## Task prompt
In the entries below, find the line with "Computed values" and the line with "neighbours 2.595 Å". Reproduce those two lines and every line between them exactly, and nothing more.
------------------------------------------------------------
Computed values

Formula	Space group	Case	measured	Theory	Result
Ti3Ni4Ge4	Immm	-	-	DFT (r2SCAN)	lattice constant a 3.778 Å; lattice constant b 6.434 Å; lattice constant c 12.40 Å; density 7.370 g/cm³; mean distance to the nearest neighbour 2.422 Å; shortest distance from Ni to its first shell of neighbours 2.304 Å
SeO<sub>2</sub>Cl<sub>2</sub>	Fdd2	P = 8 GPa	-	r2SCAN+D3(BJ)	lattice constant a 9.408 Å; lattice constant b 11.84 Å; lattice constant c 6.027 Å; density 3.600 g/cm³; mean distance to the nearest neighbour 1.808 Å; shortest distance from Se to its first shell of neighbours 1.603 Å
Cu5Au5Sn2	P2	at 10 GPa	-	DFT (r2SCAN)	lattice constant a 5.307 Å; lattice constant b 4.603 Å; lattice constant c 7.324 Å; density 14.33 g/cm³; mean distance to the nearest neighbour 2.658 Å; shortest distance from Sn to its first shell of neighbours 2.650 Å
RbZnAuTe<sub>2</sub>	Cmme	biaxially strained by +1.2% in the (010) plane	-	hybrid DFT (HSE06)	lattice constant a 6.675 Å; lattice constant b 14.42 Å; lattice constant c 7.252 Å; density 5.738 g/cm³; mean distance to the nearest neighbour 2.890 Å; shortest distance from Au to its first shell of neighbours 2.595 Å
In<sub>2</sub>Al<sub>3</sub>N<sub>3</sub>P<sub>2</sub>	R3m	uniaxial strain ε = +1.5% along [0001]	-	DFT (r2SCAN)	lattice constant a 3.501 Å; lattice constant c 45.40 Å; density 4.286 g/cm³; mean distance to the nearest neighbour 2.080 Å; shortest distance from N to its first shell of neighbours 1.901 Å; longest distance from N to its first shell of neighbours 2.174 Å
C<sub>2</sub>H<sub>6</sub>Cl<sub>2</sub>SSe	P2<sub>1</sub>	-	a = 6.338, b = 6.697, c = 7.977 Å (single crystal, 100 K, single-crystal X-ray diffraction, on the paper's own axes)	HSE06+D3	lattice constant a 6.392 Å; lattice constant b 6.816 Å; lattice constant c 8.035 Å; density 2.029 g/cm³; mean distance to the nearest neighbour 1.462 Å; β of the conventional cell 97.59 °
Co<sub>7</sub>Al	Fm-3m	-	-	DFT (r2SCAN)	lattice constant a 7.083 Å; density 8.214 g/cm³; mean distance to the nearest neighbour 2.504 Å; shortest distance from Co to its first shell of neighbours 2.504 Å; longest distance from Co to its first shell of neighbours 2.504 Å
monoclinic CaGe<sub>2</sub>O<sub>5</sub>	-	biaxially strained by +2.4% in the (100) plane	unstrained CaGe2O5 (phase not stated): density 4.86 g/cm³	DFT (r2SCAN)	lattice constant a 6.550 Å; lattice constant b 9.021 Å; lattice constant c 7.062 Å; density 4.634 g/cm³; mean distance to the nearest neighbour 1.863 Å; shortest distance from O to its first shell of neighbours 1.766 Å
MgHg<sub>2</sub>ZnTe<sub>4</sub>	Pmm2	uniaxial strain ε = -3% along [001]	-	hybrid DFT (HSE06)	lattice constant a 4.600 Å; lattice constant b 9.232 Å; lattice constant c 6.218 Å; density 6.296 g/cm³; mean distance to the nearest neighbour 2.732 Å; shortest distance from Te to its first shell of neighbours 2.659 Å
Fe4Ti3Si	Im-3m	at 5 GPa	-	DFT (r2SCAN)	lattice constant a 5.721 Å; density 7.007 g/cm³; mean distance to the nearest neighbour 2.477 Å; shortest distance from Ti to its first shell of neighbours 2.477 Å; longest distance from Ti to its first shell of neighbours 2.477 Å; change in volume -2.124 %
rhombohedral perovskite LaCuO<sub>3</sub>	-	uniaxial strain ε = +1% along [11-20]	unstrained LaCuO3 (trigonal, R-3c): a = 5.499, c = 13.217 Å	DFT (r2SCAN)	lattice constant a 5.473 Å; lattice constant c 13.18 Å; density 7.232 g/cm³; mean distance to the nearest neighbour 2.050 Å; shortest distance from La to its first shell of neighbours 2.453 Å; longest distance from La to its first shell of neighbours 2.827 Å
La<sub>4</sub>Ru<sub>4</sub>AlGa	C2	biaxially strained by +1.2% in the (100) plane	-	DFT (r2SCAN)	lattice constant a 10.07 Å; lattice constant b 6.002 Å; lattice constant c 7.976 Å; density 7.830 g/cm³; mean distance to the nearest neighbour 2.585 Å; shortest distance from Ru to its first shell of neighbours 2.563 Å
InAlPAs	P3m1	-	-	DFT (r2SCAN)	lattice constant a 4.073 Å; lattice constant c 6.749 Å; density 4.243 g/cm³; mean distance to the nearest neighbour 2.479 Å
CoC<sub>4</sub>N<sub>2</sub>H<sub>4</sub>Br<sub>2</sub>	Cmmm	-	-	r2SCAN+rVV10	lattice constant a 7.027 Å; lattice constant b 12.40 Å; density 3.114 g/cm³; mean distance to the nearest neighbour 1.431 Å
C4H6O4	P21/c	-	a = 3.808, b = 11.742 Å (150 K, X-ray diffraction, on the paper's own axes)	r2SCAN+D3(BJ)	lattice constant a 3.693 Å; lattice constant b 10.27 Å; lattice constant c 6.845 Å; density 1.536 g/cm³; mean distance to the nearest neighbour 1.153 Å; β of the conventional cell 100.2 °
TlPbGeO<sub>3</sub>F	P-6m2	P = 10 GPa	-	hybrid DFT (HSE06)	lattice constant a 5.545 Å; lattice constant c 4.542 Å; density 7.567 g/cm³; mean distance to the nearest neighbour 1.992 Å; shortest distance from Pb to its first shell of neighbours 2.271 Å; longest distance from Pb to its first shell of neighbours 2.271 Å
------------------------------------------------------------
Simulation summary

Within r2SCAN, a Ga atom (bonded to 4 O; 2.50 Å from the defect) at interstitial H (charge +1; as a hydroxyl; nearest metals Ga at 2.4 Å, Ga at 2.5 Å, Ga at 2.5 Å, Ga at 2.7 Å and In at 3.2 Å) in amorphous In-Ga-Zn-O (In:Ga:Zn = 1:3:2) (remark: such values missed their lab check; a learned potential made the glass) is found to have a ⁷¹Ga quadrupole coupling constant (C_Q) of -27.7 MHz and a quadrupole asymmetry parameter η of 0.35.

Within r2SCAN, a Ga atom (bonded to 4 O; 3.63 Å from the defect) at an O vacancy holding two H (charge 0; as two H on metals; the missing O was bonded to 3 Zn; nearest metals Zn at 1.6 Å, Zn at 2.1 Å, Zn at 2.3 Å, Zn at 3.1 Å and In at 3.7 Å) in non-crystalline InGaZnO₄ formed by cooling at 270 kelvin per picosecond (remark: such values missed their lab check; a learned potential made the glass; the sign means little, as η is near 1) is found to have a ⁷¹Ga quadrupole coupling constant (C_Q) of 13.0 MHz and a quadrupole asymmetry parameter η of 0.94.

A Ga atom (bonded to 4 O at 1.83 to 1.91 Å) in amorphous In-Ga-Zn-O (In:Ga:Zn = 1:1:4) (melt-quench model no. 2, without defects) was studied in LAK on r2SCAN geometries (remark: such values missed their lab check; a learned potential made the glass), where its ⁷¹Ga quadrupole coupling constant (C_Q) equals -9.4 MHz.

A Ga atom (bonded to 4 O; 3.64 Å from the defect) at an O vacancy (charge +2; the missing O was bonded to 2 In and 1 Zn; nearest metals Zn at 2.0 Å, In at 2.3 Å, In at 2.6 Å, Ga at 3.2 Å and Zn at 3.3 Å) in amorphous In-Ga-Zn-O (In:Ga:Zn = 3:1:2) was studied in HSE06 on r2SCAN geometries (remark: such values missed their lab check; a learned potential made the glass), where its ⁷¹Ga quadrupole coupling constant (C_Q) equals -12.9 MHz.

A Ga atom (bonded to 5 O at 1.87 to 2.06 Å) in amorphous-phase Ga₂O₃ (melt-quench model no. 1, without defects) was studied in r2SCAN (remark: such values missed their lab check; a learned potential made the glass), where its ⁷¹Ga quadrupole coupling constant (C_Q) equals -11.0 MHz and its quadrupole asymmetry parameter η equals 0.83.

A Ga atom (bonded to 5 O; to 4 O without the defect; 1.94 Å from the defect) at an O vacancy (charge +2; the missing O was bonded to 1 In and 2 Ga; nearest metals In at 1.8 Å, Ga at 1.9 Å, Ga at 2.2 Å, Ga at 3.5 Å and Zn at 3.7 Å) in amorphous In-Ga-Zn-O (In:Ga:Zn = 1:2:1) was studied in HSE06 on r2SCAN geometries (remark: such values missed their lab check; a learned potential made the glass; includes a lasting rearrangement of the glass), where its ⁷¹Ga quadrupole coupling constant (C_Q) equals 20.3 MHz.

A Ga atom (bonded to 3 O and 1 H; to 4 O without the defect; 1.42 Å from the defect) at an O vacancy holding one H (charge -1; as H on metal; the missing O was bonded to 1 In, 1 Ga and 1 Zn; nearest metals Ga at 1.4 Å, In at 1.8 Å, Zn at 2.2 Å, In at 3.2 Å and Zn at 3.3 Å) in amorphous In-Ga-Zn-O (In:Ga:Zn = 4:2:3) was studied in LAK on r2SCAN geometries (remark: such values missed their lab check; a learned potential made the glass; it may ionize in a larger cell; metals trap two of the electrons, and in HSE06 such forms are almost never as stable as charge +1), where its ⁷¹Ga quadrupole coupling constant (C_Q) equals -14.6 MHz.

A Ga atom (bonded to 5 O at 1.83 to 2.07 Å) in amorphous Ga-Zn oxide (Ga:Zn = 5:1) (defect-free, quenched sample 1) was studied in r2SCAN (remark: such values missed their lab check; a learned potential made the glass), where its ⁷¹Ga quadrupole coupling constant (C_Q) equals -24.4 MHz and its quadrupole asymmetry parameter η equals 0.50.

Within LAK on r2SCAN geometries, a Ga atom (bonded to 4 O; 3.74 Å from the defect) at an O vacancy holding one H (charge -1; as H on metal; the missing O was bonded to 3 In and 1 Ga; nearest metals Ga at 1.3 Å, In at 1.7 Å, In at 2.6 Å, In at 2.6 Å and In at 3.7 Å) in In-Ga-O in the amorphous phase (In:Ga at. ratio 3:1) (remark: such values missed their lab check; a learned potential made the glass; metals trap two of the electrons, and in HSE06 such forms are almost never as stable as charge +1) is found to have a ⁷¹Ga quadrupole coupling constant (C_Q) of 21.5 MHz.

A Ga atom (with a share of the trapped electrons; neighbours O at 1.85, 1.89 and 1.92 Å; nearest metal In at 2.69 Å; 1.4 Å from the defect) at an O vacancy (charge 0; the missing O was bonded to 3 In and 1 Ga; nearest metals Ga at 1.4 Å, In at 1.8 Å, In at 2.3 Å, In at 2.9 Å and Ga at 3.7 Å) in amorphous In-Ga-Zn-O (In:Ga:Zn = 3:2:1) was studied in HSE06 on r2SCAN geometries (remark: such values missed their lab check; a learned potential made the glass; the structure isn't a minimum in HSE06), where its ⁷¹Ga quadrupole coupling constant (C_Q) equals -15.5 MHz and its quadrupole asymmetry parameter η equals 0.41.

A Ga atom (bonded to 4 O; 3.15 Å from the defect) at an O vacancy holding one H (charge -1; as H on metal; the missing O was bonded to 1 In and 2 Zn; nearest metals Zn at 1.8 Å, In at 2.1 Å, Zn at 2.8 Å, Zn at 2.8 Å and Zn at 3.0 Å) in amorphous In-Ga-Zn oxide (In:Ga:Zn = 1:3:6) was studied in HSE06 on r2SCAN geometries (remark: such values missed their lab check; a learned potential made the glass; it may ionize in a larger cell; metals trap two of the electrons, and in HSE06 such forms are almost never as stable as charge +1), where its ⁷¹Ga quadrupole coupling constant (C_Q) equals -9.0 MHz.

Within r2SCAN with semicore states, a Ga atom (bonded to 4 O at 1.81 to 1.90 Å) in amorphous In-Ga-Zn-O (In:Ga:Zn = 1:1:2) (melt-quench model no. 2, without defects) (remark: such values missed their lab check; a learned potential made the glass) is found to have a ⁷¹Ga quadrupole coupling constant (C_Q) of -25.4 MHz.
------------------------------------------------------------
## Your solution
Computed values

Formula	Space group	Case	measured	Theory	Result
Ti3Ni4Ge4	Immm	-	-	DFT (r2SCAN)	lattice constant a 3.778 Å; lattice constant b 6.434 Å; lattice constant c 12.40 Å; density 7.370 g/cm³; mean distance to the nearest neighbour 2.422 Å; shortest distance from Ni to its first shell of neighbours 2.304 Å
SeO<sub>2</sub>Cl<sub>2</sub>	Fdd2	P = 8 GPa	-	r2SCAN+D3(BJ)	lattice constant a 9.408 Å; lattice constant b 11.84 Å; lattice constant c 6.027 Å; density 3.600 g/cm³; mean distance to the nearest neighbour 1.808 Å; shortest distance from Se to its first shell of neighbours 1.603 Å
Cu5Au5Sn2	P2	at 10 GPa	-	DFT (r2SCAN)	lattice constant a 5.307 Å; lattice constant b 4.603 Å; lattice constant c 7.324 Å; density 14.33 g/cm³; mean distance to the nearest neighbour 2.658 Å; shortest distance from Sn to its first shell of neighbours 2.650 Å
RbZnAuTe<sub>2</sub>	Cmme	biaxially strained by +1.2% in the (010) plane	-	hybrid DFT (HSE06)	lattice constant a 6.675 Å; lattice constant b 14.42 Å; lattice constant c 7.252 Å; density 5.738 g/cm³; mean distance to the nearest neighbour 2.890 Å; shortest distance from Au to its first shell of neighbours 2.595 Å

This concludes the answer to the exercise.